June 24

What was advertised in a colonial newspaper 250 years ago this week?

Jun 24 - 6:23:1766 Boston Post-Boy
Boston Post-Boy (June 23, 1766).

“Said PADDOCK has always a Number of second-hand Chaises to dispose of.”

Coachmaker Adino Paddock made a variety of appeals intended to incite demand for his products and services among readers of the Boston Post-Boy. He promoted his own expertise and the care that went into overseeing everything produced in his workshop. He emphasized his prices (“cheaper than in any other Province on the Continent”) and the fine customer service he provided (“those who employ him may depend upon being served in the best Manner”).

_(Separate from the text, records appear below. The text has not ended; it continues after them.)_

Computed values

The Mo_La defect in 3R-LaCuO2 (1 in every 13 substituted) was studied in r2SCAN meta-GGA, where its net spin magnetic moment per cell equals 3.002 μ_B.
Within r2SCAN meta-GGA, the monoclinic SrMg2Bi2 (110) surface (C2/m) (film 9.0 angstroms in thickness) is found to have an E_vac − E_VBM of 4.55 eV.
monoclinic Ca3Hf2SnN6 (C2/m) was studied in r2SCAN meta-GGA, where its transverse acoustic velocity v_T in polycrystalline form equals 4.120 km s⁻¹ and its elastic Debye temperature θ_D equals 575.9 K.
Within mBJ, monoclinic BaSiS3 (C2/m) is found to have an optical absorption threshold at 10 per micron of 4.460 eV, a reflectance R at λ = 589 nm of 13.82 %, a n at 589 nm of 2.183, an absorption index k at 589 nm of 0.000, a n at 193 nm of 2.633 and an absorption index k at 193 nm of 1.175.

Simulation summary

Compound & Space group & Case & Method & Computed E_g [eV] \\
\hline
Cu2ZnSiTeS3 & P1 & - & HSE06+D3 & 2.43 \\
Mg3TeO6 & R-3 & start: r²SCAN & GW (G₀W₀@r2SCAN) & 6.49 \\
Computed values

r²SCAN+U run on Co1 Mn1 O4 in C2/c finished: bulk modulus B_0 = 113 GPa
DFT (r2SCAN) run on O23 Ti12 in C2/m, (1 1 0) facet finished: work function φ = 4.43 eV
DFT (r2SCAN) run on Ca2TiO4 in P21/c finished: volume = 13.5 Å³ per atom
DFT (r2SCAN) run on B4 Fe4 Li1 in P42/n finished: calculated band-gap energy = 0.00 eV
DFT (r2SCAN) run on Pb1 Pd1 Sn1 in Cmce finished: E_f = -0.26 eV atom⁻¹
r²SCAN+rVV10 run on Ba1 C6 in P63/mmc finished: shear modulus μ = 96 GPa, Young's modulus = 238 GPa
r²SCAN+rVV10 run on Ge1 Hg1 Li2 Te4 in I-42m finished: volume = 30.5 Å³ per atom
hybrid DFT (HSE06) run on As3 Bi1 O6 in P4332 finished: calculated direct gap E_g^dir = 4.38 eV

{"compound": "orthorhombic SrSnO3", "space_group": "Pnma", "system": "(100) surface plane, O-terminated, with SrSnO beneath, from the bulk band edges", "method": "r²SCAN", "CBM depth below vacuum [eV]": 4.2}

In a separate paragraph, Paddock included two final offers that likely look very familiar to modern consumers, especially anyone who has ever purchased a car. Not unlike today, owning a means of transportation in the eighteenth century was expensive. Paddock, like modern car dealers, offered means for potential customers to purchase his wares while reducing the costs, thus making owning carriage a more achievable goal for a greater number of colonists. While Paddock still addressed a relatively small market, only a portion of colonial Bostonians, he did what he could to bring in as many customers as possible.

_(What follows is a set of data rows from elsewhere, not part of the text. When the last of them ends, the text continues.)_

DFT results

| Formula | Space group | System | experiment | Method | Remark | Result |
|---|---|---|---|---|---|---|
| Au$_3$Pd$_2$Ba$_8$ | No. 12 | - | - | r2SCAN+rVV10 | - | elongation of the equilibrium morphology 1.06; flatness of the crystal's equilibrium form 1.29; Wulff area ratio A$_{hkl}$/A$_{total}$ for the dominant form 26 %; weighted surface energy of the Wulff shape 0.46 J m⁻²; nanoparticle formation energy (size 5 nm) -0.356 eV per atom; sphericity of the Wulff shape 0.90 |
| IrTh | No. 63 | - | - | DFT (r2SCAN) | - | mass per unit volume 15.02 g cm⁻³; energy above the lowest-energy combination of other phases -181 meV atom⁻¹; cohesive energy 7.62 eV per atom; N(E$_F$) 0.59 per eV per atom |
| ScYN$_2$ | No. 33 | - | - | DFT (r2SCAN) | - | computed band gap 1.13 eV |
| InPd$_2$Li$_2$ | No. 166 | - | - | r2SCAN+rVV10 | - | G 21 GPa; Young modulus 57 GPa |
| VTi$_3$O$_6$ | No. 148 | element: H | - | the filling of voids (a learned potential's choice of filling) | - | number of H atoms inserted per formula unit 3 |
| NbSbO4 | Pnna | - | NbSbO4 (Pna21): band gap 3.1 eV (powder, diffuse reflectance) | hybrid DFT (HSE06) | - | computed lowest direct bandgap 3.75 eV; computed fundamental gap including spin–orbit effects 3.55 eV |
| fcc La | No. 225 | - | volume 37.03 Å³/atom (diffraction) | r2SCAN+rVV10 | - | atomic volume 35.6 Å3/atom |
| TaTiN$_2$ | No. 8 | - | - | DFT (r2SCAN) | - | formation energy -1.55 eV per atom |
| RePTe | No. 31 | - | - | r2SCANh | - | magnetic moment 0.00 μB per atom |
| GaCu$_2$Ca$_2$ | No. 71 | - | - | DFT (r2SCAN) | - | bulk elastic modulus 55 GPa |
| Al$_2$Pt$_6$MnCa(001) | No. 139 | - | - | DFT (r2SCAN) | - | work function φ 2.43 eV |
| LaThNiCuSi2 | P3m1 | - | - | DFT (r2SCAN) | - | mean E$_{vac}$ for a set of vacancies 2.16 eV |
| Fe$_2$HgO$_4$(111) | No. 227 | - | - | r2SCAN+rVV10 | a learned potential puts a cut that couldn't be used 0.24 J/m² lower | semilocal IP 5.43 eV; χ (semilocal DFT) 4.52 eV |
| TiTh$_4$N$_5$ | No. 71 | - | - | DFT (r2SCAN) | - | mass per unit volume 10.83 g cm⁻³; energy above the lowest-energy combination of other phases 46 meV atom⁻¹; cohesive energy 6.96 eV per atom; N(E$_F$) 0.42 per eV per atom |
| TcP$_2$O$_6$ | No. 15 | - | - | DFT (r2SCAN) | - | formation energy -1.96 eV per atom |
| Zr$_4$BN(100) | No. 91 | - | - | DFT (r2SCAN) | - | γ$_{surf}$ 2.21 J m⁻² |
| Mg$_4$CaLi$_4$ | No. 139 | - | - | DFT (r2SCAN) | - | atomic volume 23.2 Å3/atom |
| Pb$_2$Ra$_3$O$_3$ | No. 129 | - | - | r2SCAN+rVV10 | - | computed band gap 0.00 eV |
| Cu$_2$Ta$_2$Hf$_2$Ge$_2$Si$_4$SeS | No. 99 | - | - | DFT (r2SCAN) | - | elongation of the equilibrium morphology 1; flatness of the crystal's equilibrium form 5.44; Wulff area ratio A$_{hkl}$/A$_{total}$ for the dominant form 73 %; weighted surface energy of the Wulff shape 0.63 J m⁻²; nanoparticle formation energy (size 5 nm) -0.526 eV per atom; sphericity of the Wulff shape 0.60 |
| Mg2TiSnO6 | R3 | - | - | DFT (r2SCAN) | - | magnetic moment 0.00 μB per atom |
| Nb$_2$SnInS$_4$ | No. 156 | - | - | DFT (r2SCAN) | - | mass per unit volume 5.32 g cm⁻³; energy above the lowest-energy combination of other phases 81 meV atom⁻¹; cohesive energy 4.74 eV per atom; N(E$_F$) 0.45 per eV per atom |
| Ga$_2$CuSr$_2$As$_3$ | No. 187 | - | - | r2SCAN+rVV10 | - | G 44 GPa; Young modulus 107 GPa |
| Na$_9$O$_7$P | No. 115 | - | - | DFT (PBEsol) | - | magnetic moment 0.00 μB per atom |
| Zr$_2$HfSe$_2$ | No. 139 | - | - | r2SCAN+rVV10 | - | magnetic moment 0.00 μB per atom |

Paddock underscored that he “has always a Number of second-hand Chaises to dispose of, very cheap.” Today many consumers purchase used cars because they are a less expensive alternative to new cars. In selling “second-hand Chaises,” Paddock became the eighteenth-century equivalent of a used car dealer.

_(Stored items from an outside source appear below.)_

formula, functional, remark, result
gas-phase dissociation Hf(CH2tBu)Cl3 → HfCl3 + CH2tBu, PBE0-D3(BJ)//ωB97X-D3(BJ), not checked against measurements, bond dissociation energy at 0 K 3.19 eV
epitaxial Fe strained to the in-plane lattice of Ta(110), r2SCAN+rVV10, this method missed its lab check on wetting, "layer 1 addition energy per atom, relative to the equilibrium bulk metal (negative: wets) 0.12 eV; differential formation energy per atom of monolayer 2 (reference: unstrained bulk metal) 0.14 eV; differential formation energy per atom of monolayer 3 (reference: unstrained bulk metal) 0.35 eV; areal energy cost of depositing the first monolayer from the bulk metal (negative if favorable) 0.25 J m⁻²; cohesive energy per atom of the first monolayer on the substrate, including film–substrate bonding, vs. free atoms (positive = bound) 4.76 eV; overlayer-to-subsurface energy difference per atom, E_sub − E_surf, for the first ML capped by one substrate layer 0.28 eV"
gas-phase reaction SiCl2(NH2)2 → SiCl(NH2)2 + Cl, r2SCAN-D4//PBE0-D3(BJ), -, bond dissociation energy at 298 K (as an enthalpy) 469.0 kJ mol⁻¹
dissociation of adsorbed SiClN(CH3)2 into SiN(CH3)2* and Cl* on Si-terminated NbSi2(10-12), harmonic transition-state theory on RPBE//rev-vdW-DF2, -, "log10 kf(200 °C) in s⁻¹ 7.6; log10 kf(300 °C) in s⁻¹ 8.6; log10 kf(400 °C) in s⁻¹ 9.4; 300 °C reverse rate constant per site at unit coverages, log10(k/s⁻¹) 1.6"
DFT results

PET-OMat-S (machine-learned potential) gives Co3 Si8 W1 [Cmmm, no. 65] an atomic volume of 13.9 Å³/atom.
r2SCAN predicts that ordered Si$_{2.5}$Ge$_{0.5}$N$_{4}$ [Cc, no. 9] (-0.8% [100] uniaxial strain) has an atomic volume of 10.7 Å³/atom.
PBE predicts that O4 Si1 Ti1 [I$\bar{4}$, no. 82] ((110) biaxial strain, ε = +1%) has an atomic volume of 21.0 Å³/atom.
rigid-ion Morse (force field) predicts that Mg3Zn5O8 [Pm] has an atomic volume of 11.8 Å³/atom.
PBEsol gives Bi1 Co1 Ti1 [F$\bar{4}$3m, no. 216] an atomic volume of 17.5 Å³/atom.
PBE gives Pb4 Se5 Sn1 [I4/mmm, no. 139] an atomic volume of 29.5 Å³/atom.
PBEsol gives N7 Sc5 Y2 [C2/m, no. 12] an atomic volume of 12.1 Å³/atom.
r2SCAN predicts that B2 ZrRu has an atomic volume of 17.3 Å³/atom. As measured, it has a volume of 17.16 Å³/atom (diffraction).
MACE-MPA-0 (machine-learned potential) predicts that Sr2SnTiO6 [Fm-3m] has an atomic volume of 13.0 Å³/atom.
PBEsol predicts that Ag6 Se5 Te1 [P3m1, no. 156] (+1.5% [0001] uniaxial strain) has an atomic volume of 25.0 Å³/atom.
PBE+D3(BJ) predicts that AlB7N4P4 [Pmm2] has an atomic volume of 12.2 Å³/atom.
r²SCAN+rVV10 gives AlBNAs [R3m] (at 1 GPa) an atomic volume of 12.6 Å³/atom.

First-principles data

Co(0001) (clean surface), surface Co atom (bonded to 9 Co, and to C of the adsorbate; 0.1 Å above the adsorbate-free surface's top heavy atom; one of 2 alike) beside reacted CoCp2 (split into C10H8Co (on Co) and 2 × H (on Co)), coverage = 1.19/nm2 by r2SCAN ΔSCF on r2SCAN+rVV10 geometries (remark: its lab check passed, but had no case like this; other products may be lower; about the mean of a spin-split line) -> XPS chemical shift of Co 2p3/2 from the substrate component 0.06 eV, Co 2p3/2 CLS in the initial-state approximation, relative to the substrate peak 0.00 eV, Co 2p3/2 XPS shift due to final-state effects, measured from the substrate's own peak 0.06 eV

We ran DFT-HSE06 on Cs2SnPbSe6 (P1) (-2% equibiaxial strain in (001)) (remark: doubtful: it relaxed to a cell whose proportions differ from the given one's by over 8%) and found that its calculated band gap Eg is 1.35 eV.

Simulation summary

Compound & Space group & Case & Functional & Result \\
\hline
Eu$_{3}$Pd$_{2}$ & #148 & - & r2SCAN & d ln μ/d ln V of the magnetic moment μ 0.00; bulk modulus (K) 39.4 GPa \\
La$_{2}$Cu$_{3}$GaGe$_{4}$ & #115 & - & r2SCAN & number of electrons in occupied 4p states per Ge atom 3.0; occupied Ge 4p band centre relative to E$_{F}$ -3.39 eV \\
Rh4Pd5Ge4 & I4/m & - & r2SCAN & number of electrons in occupied 4d states per Rh atom 8.4; occupied Rh 4d band centre relative to E$_{F}$ -2.60 eV; number of electrons in occupied 4d states per Pd atom 9.3; occupied Pd 4d band centre relative to E$_{F}$ -3.22 eV; number of electrons in occupied 4s states per Ge atom 1.4; occupied Ge 4s band centre relative to E$_{F}$ -9.63 eV \\
MgNpO$_{4}$ & #65 & 237Np Mössbauer parameters & r2SCAN & δ(Np) relative to NpAl$_{2}$ -57 mm/s \\
HfTiAgAu & #99 & - & r2SCAN & density of states at the Fermi energy 0.55 per eV per atom \\
Y$_{2}$Pd$_{9}$Sb & #123 & - & r2SCAN & number of electrons in occupied 4d states per Y atom 2.0; occupied Y 4d band centre relative to E$_{F}$ -2.89 eV; number of electrons in occupied 4d states per Pd atom 9.3; occupied Pd 4d band centre relative to E$_{F}$ -2.81 eV; number of electrons in occupied 5s states per Sb atom 1.6; occupied Sb 5s band centre relative to E$_{F}$ -9.95 eV \\
Y$_{2}$Ir$_{3}$Cu & #166 & - & r2SCAN & unscreened plasma frequency 3.97 eV; RMS Fermi velocity 3.86 ×10⁵ m/s; interconnect figure of merit ρλ 12.6 ×10⁻¹⁶ Ω m²; minimum plasma frequency 3.96 eV; maximum Drude plasma frequency 4.00 eV; electrical resistivity times electron mean free path (ρ·λ) for transport along the best axis 12.5 ×10⁻¹⁶ Ω m² \\
Sr2RuAuN & P4/mmm & - & r2SCAN & worst-axis resistivity scaling figure of merit ρ$_{0}$ × λ 56.0 ×10⁻¹⁶ Ω m² \\
Fe$_{2}$Co$_{3}$ & #12 & - & r2SCAN & L* value 79; a* value 1; yellowness (b*) 3; C*$_{ab}$ 3 \\
AgSnF$_{5}$ & #15 & - & r2SCAN & effective mass of electrons 0.53 m_e \\
SrMo$_{2}$Si$_{2}$C & #123 & - & r2SCAN & intensity reflection coefficient at 450 nm 46 %; intensity reflection coefficient at 550 nm 55 %; intensity reflection coefficient at 633 nm 55 %; intensity reflection coefficient at 650 nm 54 % \\
PuTcB$_{2}$ & #62 & - & r2SCAN & mean atomic volume 12.7 Å³/atom \\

He also indicated that he “will take old Chaises as part of Pay for new.” Trading in a car to offset the price of a new one has long been a standard practice, but this advertisement suggests that it was not especially innovative in the twentieth century. For significant investments in vehicles for personal transportation, coachmakers like Adino Paddock already devised a trade in system more than a century before automobiles were invented.